What’s next for facility management?  Are you ready for some energy efficiency from the future?  Two Lawrence Berkeley National Laboratory research projects were awarded grants by the Department of Energy’s Advanced Research Projects Agency-Energy (ARPA-E) to advance energy technologies. The two grants total nearly $5 million.

The first grant of $3 million went to the Molecular Foundry’s Delia Milliron for her work on smart window technologies. The project will seek to enhance the energy efficiency of buildings through advanced electrochromic windows with improved performance and low cost.

The second grant focuses on the creation of a system to “map” a building’s thermal use leading to more efficient design and construction. That grant is led by Environmental Energy Technology Division’s Philip Haves and is supported by $1.94 million from ARPA-E.

On November 28, Energy Secretary Steven Chu announced 66 cutting-edge research projects selected by ARPA-E to receive a total of $130 million in funding through its “OPEN 2012” program.

ARPA-E seeks out transformational, breakthrough technologies that show fundamental technical promise but are too early for private-sector investment. These projects have the potential to produce game-changing breakthroughs in energy technology, form the foundation for entirely new industries, and could have large commercial impacts.

The “Low Cost Solution Processed Universal Smart Window Coatings” project, awarded $3 million in ARPA-E funding, is a collaborative effort between Milliron’s research group at the Molecular Foundry and scientists in Berkeley Lab’s Environmental Energy Technologies Division (EETD), in partnership with Heliotrope Technologies.

The team aims to develop a new electrochromic window coating technology, which can respond to changing weather conditions by regulating the amounts of visible light and heat permitted to enter a building, dramatically reducing energy usage. Electrochromics currently on the market lack this flexibility and are prohibitively expensive. This project promises to address both of these issues, resulting in a new window that is scalable for manufacturing and affordable enough to stimulate widespread adoption.
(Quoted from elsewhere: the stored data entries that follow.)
DFT results

Experiment gives unstrained Zn4RbAs3 (P4/mmm) a volume of 22.52 Å³/atom (200 K, diffraction). Zn4RbAs3 in P4/mmm, tetragonal (-0.8% uniaxial strain along [110]) was studied in CHGNet 0.3.0+D3(BJ) (machine-learned potential), where its volume equals 21.5 Å³/atom. Experiment gives BaH2 (Pnma) a volume of 18.54 Å³/atom (diffraction). BaH2 in Pnma, orthorhombic was studied in DFT-PBE, where its volume equals 18.5 Å³/atom. Within MACE-MPA-0 (machine-learned potential), TaSbO5 in I4mm, tetragonal is found to have a volume of 19.0 Å³/atom. TiNb2O6 in P-3m1, trigonal was studied in DFT-PBEsol, where its volume equals 9.8 Å³/atom. Within DFT-PBE, SnCd2Se2Te in P3m1, trigonal (at 1.5 GPa) is found to have a volume of 25.7 Å³/atom. Measurements on unstrained AlTaO4 (Pbcn) find a volume of 10.06 Å³/atom (diffraction). AlTaO4 in Pbcn (+1% biaxial strain in the (010) plane) was studied in DFT-PBEsol, where its volume equals 10.2 Å³/atom. Within rigid-ion Morse (force field), Zn2Sc2O5 in P63/mmc is found to have a volume of 12.4 Å³/atom. Within PET-OMAD-S (machine-learned potential), ordered W0.5Mo0.5N in Imm2, orthorhombic (-1.6% biaxial strain in the (010) plane) is found to have a volume of 9.7 Å³/atom. Within CHGNet 0.3.0 (machine-learned potential), ordered In0.5Ga0.5N in Pmn2_1, orthorhombic is found to have a volume of 13.7 Å³/atom. When Mo (Im-3m) at ambient pressure is measured, the volume is 15.59 Å³/atom (diffraction). bcc Mo (at 6 GPa) was studied in DFT-PBE, where its volume equals 15.5 Å³/atom. FePO3 in R3m was studied in DFT-PBEsol, where its volume equals 12.5 Å³/atom. ordered CuIn0.5Al0.5O2 in P-3m1, trigonal (-0.5% uniaxial strain along [0001]) was studied in DFT-PBE, where its volume equals 12.2 Å³/atom. Within DFT-PBE, ordered Zr0.5Hf0.5O2 in P-4m2, tetragonal is found to have a volume of 11.4 Å³/atom. Within CHGNet 0.3.0 (machine-learned potential), Zr3CN2 in Immm, orthorhombic (+2% uniaxial strain along [001]) is found to have a volume of 12.6 Å³/atom. Within rigid-ion Morse (force field), ZrSi2O6 in C222, orthorhombic (+1% uniaxial strain along [100]) is found to have a volume of 17.8 Å³/atom. Within PBE+D3(BJ), AgLiS in Cmcm (+2% biaxial strain in the (010) plane) is found to have a volume of 18.0 Å³/atom. ordered In0.25Sc0.5Al0.25N in P-4m2, tetragonal (+1.5% biaxial strain in the (001) plane) was studied in DFT (LDA), where its volume equals 13.2 Å³/atom. GaIn2K in F-43m, cubic was studied in DFT (r2SCAN), where its volume equals 26.2 Å³/atom. Within CHGNet 0.3.0+D3(BJ) (machine-learned potential), AlBN2 in Pmc21 (+3% uniaxial strain along [100]) is found to have a volume of 8.1 Å³/atom. Within PET-OMat-S (machine-learned potential), Co5Mo3 in R32 is found to have a volume of 12.5 Å³/atom. Within SCAN, SnBaS3 in Imma, orthorhombic is found to have a volume of 25.4 Å³/atom. Cu2ZnTiS4 in I-4 was studied in DFT-PBEsol, where its volume equals 18.4 Å³/atom. μ-phase Fe6Ta7 (+0.8% biaxial strain in the (0001) plane) was studied in CHGNet 0.3.0 (machine-learned potential), where its volume equals 14.7 Å³/atom. Ga2Te5 in I4/m, tetragonal was studied in DFT-PBEsol, where its volume equals 30.1 Å³/atom. Within SevenNet-l3i5 (machine-learned potential), Cd2OFCl in Cmme, orthorhombic is found to have a volume of 24.1 Å³/atom. SnPb2SeTe2 in Cm, monoclinic was studied in DFT (r2SCAN), where its volume equals 32.6 Å³/atom. Hf2ZrTiO8 in C222 was studied in PET-OMAD-S (machine-learned potential), where its volume equals 13.3 Å³/atom. In2CuAuO4 in C2/m, monoclinic (-0.8% uniaxial strain along [100]) was studied in DFT-PBEsol, where its volume equals 14.1 Å³/atom. AlCoCu2 in P-3m1, trigonal (-0.75% uniaxial strain along [0001]) was studied in DFT-PBE, where its volume equals 12.5 Å³/atom. Within DFT-PBE, AgAuNi2 in C2/m, monoclinic (spins alternating (001) planes) is found to have a volume of 14.5 Å³/atom. Experiment gives Cr (Im-3m) a volume of 11.99 Å³/atom (diffraction). Cr in Im-3m was studied in DFT-PBEsol, where its volume equals 11.2 Å³/atom. Within SevenNet-0 (machine-learned potential), ordered Sc0.5Al0.5N in Fd-3m, cubic is found to have a volume of 10.0 Å³/atom.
{"formula": "Cs₃KHg₂F₉ (cesium potassium mercury fluoride)", "sg": "P3̄m1", "xc": "r2SCAN+rVV10", "spin polarisation of the current, negative for the minority spin [%]": -100, "root-mean-square Fermi velocity [10⁵ m/s]": 1.12, "lowest plasma frequency of any direction [eV]": 0.34, "resistivity times mean free path [10⁻¹⁶ Ω m²]": 198.1, "resistivity times mean free path, along the best axis [10⁻¹⁶ Ω m²]": 162.5, "resistivity times mean free path, along the worst axis [10⁻¹⁶ Ω m²]": 352.1}
{"formula": "Hf4N3", "sg": "R-3m", "case": "spin-orbit: if heavy", "xc": "the bands' velocities (r2SCAN, with PBEsol's spin-orbit correction)", "plasma energy in r2SCAN, with any correction for spin-orbit coupling [eV]": 4.18}
{"formula": "Mg₂OS(001) surface", "sg": "Pmmn", "xc": "r²SCAN", "ionization energy [eV]": 5.45}
{"formula": "Sc₂InS (scandium indium sulfide)", "sg": "P6₃/mmc", "xc": "anisotropic Eliashberg theory in r2SCAN", "superconducting temperature by anisotropic Eliashberg theory in r2SCAN, with any correction for spin-orbit coupling [K]": 0.2}
{"formula": "Mg₂ZnO₃ (magnesium zinc oxide)", "sg": "Immm", "case": "temperature: 300, bands: hse06, carriers: electrons, doping: 19", "xc": "AMSET (r2SCAN's bands fitted to HSE06's, without spin-orbit coupling)", "Seebeck coefficient with 10¹⁹ electrons per cm³ at 300 K by AMSET [μV/K]": -126, "peak power factor with electrons at 300 K by AMSET [μW/(cm K²)]": 3.5, "peak power factor with electrons at 300 K by AMSET along the best axis [μW/(cm K²)]": 3.6, "ratio of the best axis's peak power factor with electrons at 300 K by AMSET to the worst axis's at that doping": 1.0, "peak figure of merit with electrons at 300 K for an assumed lattice": 0.10}
{"formula": "CuIn3Sb2Te2", "sg": "P-4m2", "xc": "r2SCAN+rVV10", "lattice thermal conductivity along a at 300 K by the Boltzmann equation in r2SCAN [W/(m K)]": 7.62, "lattice thermal conductivity along b at 300 K by the Boltzmann equation in r2SCAN [W/(m K)]": 7.62, "lattice thermal conductivity along c at 300 K by the Boltzmann equation in r2SCAN [W/(m K)]": 5.88, "free path beyond which half of the heat is carried at 300 K by the Boltzmann equation in r2SCAN [nm]": 120.9, "mean lattice thermal conductivity with one isotope of each element at 300 K by the Boltzmann equation in r2SCAN [W/(m K)]": 7.10, "share of the heat-carrying phonons' scattering that is by four-phonon collisions in r2SCAN with dispersion forces at 300 K [%]": 20}
{"formula": "DyMoB₄ (dysprosium molybdenum boride)", "sg": "Pbam", "xc": "Boltzmann equation in r2SCAN", "share of the lattice thermal conductivity that is tunnelling between modes at 300 K by the Boltzmann equation in r2SCAN [%]": 0.86, "ratio of the best direction's lattice thermal conductivity to the worst's at 300 K by the Boltzmann equation in r2SCAN": 1.29, "lattice thermal conductivity in its worst direction at 300 K by the Boltzmann equation in r2SCAN [W/(m K)]": 28.18, "mean width of the phonons, as a share of their frequency, at 300 K by the Boltzmann equation in r2SCAN [%]": 0.38, "mean lattice thermal conductivity in r2SCAN at 300 K [W/(m K)]": 31.6}
{"formula": "Y2MgS3", "sg": "P-3m1", "xc": "r²SCAN", "resistivity at 300 K of a square wire 8 nm wide in r2SCAN, with any correction for spin-orbit coupling [μΩ cm]": 54.6, "Drude lifetime of the electrons at 300 K in r2SCAN, with any correction for spin-orbit coupling [fs]": 7.2, "phonon-limited resistivity at 77 K by Ziman's formula [μΩ cm]": 9.03, "plasma energy in r2SCAN, with any correction for spin-orbit coupling [eV]": 3.52, "rise of the phonon-limited resistivity with temperature at 300 K in r2SCAN, with any correction for spin-orbit coupling [% per K]": 0.361, "ratio of the highest to the lowest resistivity by direction in r2SCAN, with any correction for spin-orbit coupling": 13.32}
{"formula": "Th₃PN₃", "sg": "R3m", "case": "temperature: 600, bands: hse06, carriers: holes, doping: 19", "xc": "strained cells' levels (r2SCAN, without spin-orbit coupling)", "holes' deformation potential [eV]": 3.7}
{"formula": "Pd-Ag-Au compound Pd₃Ag₆Au₂", "sg": "P1̄", "case": "(2̄11) facet", "xc": "r²SCAN", "surface energy [J/m2]": 1.06}
{"formula": "LiCaP", "sg": "Pnma", "xc": "HSE06", "volume [Å³/atom]": 19.0}
{"formula": "Bi₂PdO₄ (bismuth palladium oxide)", "sg": "P4/ncc", "xc": "r²SCAN", "lattice thermal conductivity along a at 300 K by the Boltzmann equation in r2SCAN [W/(m K)]": 4.85, "lattice thermal conductivity along b at 300 K by the Boltzmann equation in r2SCAN [W/(m K)]": 4.85, "lattice thermal conductivity along c at 300 K by the Boltzmann equation in r2SCAN [W/(m K)]": 5.66, "free path beyond which half of the heat is carried at 300 K by the Boltzmann equation in r2SCAN [nm]": 58.8, "mean lattice thermal conductivity with one isotope of each element at 300 K by the Boltzmann equation in r2SCAN [W/(m K)]": 5.14, "share of the heat-carrying phonons' scattering that is by four-phonon collisions at 300 K by the Boltzmann equation in r2SCAN [%]": 6.0}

Calculated properties

crystal & system & theory & remark & result \\
\hline
N$_{2}$H$_{4}$ on a suspended single layer of WSe$_{2}$ & non-dissociative adsorption, θ = 0.66 nm⁻² & r2SCAN+rVV10 & not checked against measurements & E$_{ads}$ (negative for stable adsorption) -0.27 eV \\
pyrrole adsorbed on Si0.5Ge0.5(100)-(2×1), with one H on each dimer atom & non-dissociative adsorption, θ = 0.82 nm⁻² & RPBE-D3//r2SCAN+rVV10 & not checked against measurements; one random arrangement of the alloy & E$_{ads}$ (negative for stable adsorption) -0.32 eV \\
adsorbed ZrCl$_{4}$ on hydroxylated hexagonal-phase La$_{2}$O$_{3}$(0001) with a hydroxyl density of 10.0 OH nm⁻² & non-dissociative adsorption, θ = 0.83 nm⁻² & r2SCAN+rVV10 & not checked against measurements; one of several forms of this termination; the surface is metastable, as it has a lower form; a bond of the surface opens & E$_{ads}$ (negative for stable adsorption) -3.88 eV \\
SiMe2Cl2 adsorbed on bare RuAl(110) & non-dissociative adsorption, θ = 1.00 nm⁻² & rev-vdW-DF2 & the same calculation in r2SCAN+rVV10 missed its lab check; at best metastable, as a reacted form is lower in r2SCAN+rVV10 & E$_{ads}$ (negative for stable adsorption) -0.84 eV \\
CH3CHCH2 adsorbed on Si-terminated CoSi2(111) & - & rev-vdW-DF2 & this method missed its lab check & adsorption energy (negative values indicate binding) -0.65 eV; E$_{form}$ using CH$_{4}$ gas and H$_{2}$ gas as references 2.18 eV \\
cyclo[CH2CH2CH2CH2CH2CH2] adsorbed on Al-terminated γ-TiAl(110) & - & optB88-vdW//rev-vdW-DF2 & the same calculation in rev-vdW-DF2 missed its lab check & adsorption energy (negative values indicate binding) -0.48 eV; E$_{form}$ using CH$_{4}$ gas and H$_{2}$ gas as references 3.34 eV \\
SiMe3(OH) adsorbed on hydroxylated anatase TiO2(001), with 4.7 terminal OH per nm² & non-dissociative adsorption, θ = 0.78 nm⁻² & RPBE-D3//r2SCAN+rVV10 & not checked against measurements; the real surface's reconstruction is left out & E$_{ads}$ (negative for stable adsorption) -0.95 eV \\
NMe3 adsorbed on bare β-Mo2N(001) & non-dissociative adsorption, θ = 0.69 nm⁻² & vdW-DF2 & the same calculation in r2SCAN+rVV10 missed its lab check; the surface is metastable, as it has a lower form & E$_{ads}$ (negative for stable adsorption) -1.10 eV \\
H$_{2}$S/Re(0001), clean surface & non-dissociative adsorption, θ = 0.95 nm⁻² & vdW-DF2 & the same calculation in r2SCAN+rVV10 missed its lab check; at best metastable, as a reacted form is lower in r2SCAN+rVV10 & E$_{ads}$ (negative for stable adsorption) -0.35 eV \\
Si(CH$_{3}$)$_{3}$(OC(CF$_{3}$)(CHC(CF$_{3}$)(O)))/Ru(0001) & - & r2SCAN+rVV10//rev-vdW-DF2 & the same calculation in rev-vdW-DF2 missed its lab check & adsorption energy (negative values indicate binding) -3.53 eV; formation energy, gas references CH$_{4}$, SiH$_{4}$, H$_{2}$O, HF and H$_{2}$ 7.19 eV \\
HCl on amorphous SiO$_{2}$ bearing 4.1 nm⁻² F & non-dissociative adsorption, θ = 0.69 nm⁻² & CCSD(T)-corrected RPA+rSE//r2SCAN+rVV10 & not checked against measurements; one small patch, and a learned potential made the glass; the surface is metastable, as it has a lower form & E$_{ads}$ (negative for stable adsorption) -0.24 eV \\
AlCpI2 adsorbed on Al-terminated Al3Ti(110) & - & optB88-vdW//rev-vdW-DF2 & the same calculation in rev-vdW-DF2 missed its lab check; some starts fell apart, so it may be short-lived & adsorption energy (negative values indicate binding) -2.41 eV; formation energy relative to Al(s), CH$_{4}$(g), HI(g) and H$_{2}$(g) 1.27 eV \\
SF$_{6}$ on fluorinated monoclinic HfO$_{2}$($\bar{1}$11) with 18.3 F/nm² & non-dissociative adsorption, θ = 0.76 nm⁻² & RPBE-D3//r2SCAN+rVV10 & not checked against measurements; the surface is metastable, as it has a lower form & E$_{ads}$ (negative for stable adsorption) -0.14 eV \\
MgCp2 adsorbed on bare rutile SnO2(110) & non-dissociative adsorption, θ = 0.78 nm⁻² & r2SCAN+rVV10 & not checked against measurements; partly dissociated, with a bond stretched by over 18%; depends on the slab's thickness & E$_{ads}$ (negative for stable adsorption) -3.40 eV \\
MoO$_{2}$Br$_{2}$* on O-precovered Mo(110), 6.2 O nm⁻² & supercell area of 1.12 nm² & RPBE//rev-vdW-DF2 & the same calculation in rev-vdW-DF2 missed its lab check on clean surfaces; the layer rearranges into a higher form than its reference, and a lower one may exist; it may split as it lands & adsorption energy (negative values indicate binding) -1.85 eV; ΔΔE_ads vs. clean surface (positive = weaker binding) 1.45 eV \\
Al(C2H5)3 adsorbed on Al-terminated θ-CuAl2(001) precovered with 1.1 acac per nm² & 1.83 nm² cell, acac: acetylacetonate & RPBE//rev-vdW-DF2 & the same calculation in rev-vdW-DF2 missed its lab check on clean surfaces; the surface itself rearranges; it may split as it lands & adsorption energy (negative values indicate binding) -0.02 eV \\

“The ARPA-E proposal review process is highly competitive and selects for innovative concepts with the potential for major impact on the energy landscape. It is a real privilege to be awarded this grant,” says Milliron, Molecular Foundry Deputy Director and Principal Investigator of the electrochromic smart window project.

This new window coating will respond to a small, applied voltage to vary the transmittance of visible light and heat-producing near-infrared radiation (NIR). In this way, the sun’s power can be harnessed to permit maximal light and heat to enter in cold weather, while preventing unwanted heating and glare on hot, sunny days. Ultimately, such dynamic windows would be integrated with an intelligent control system to maximize energy savings and make buildings more comfortable.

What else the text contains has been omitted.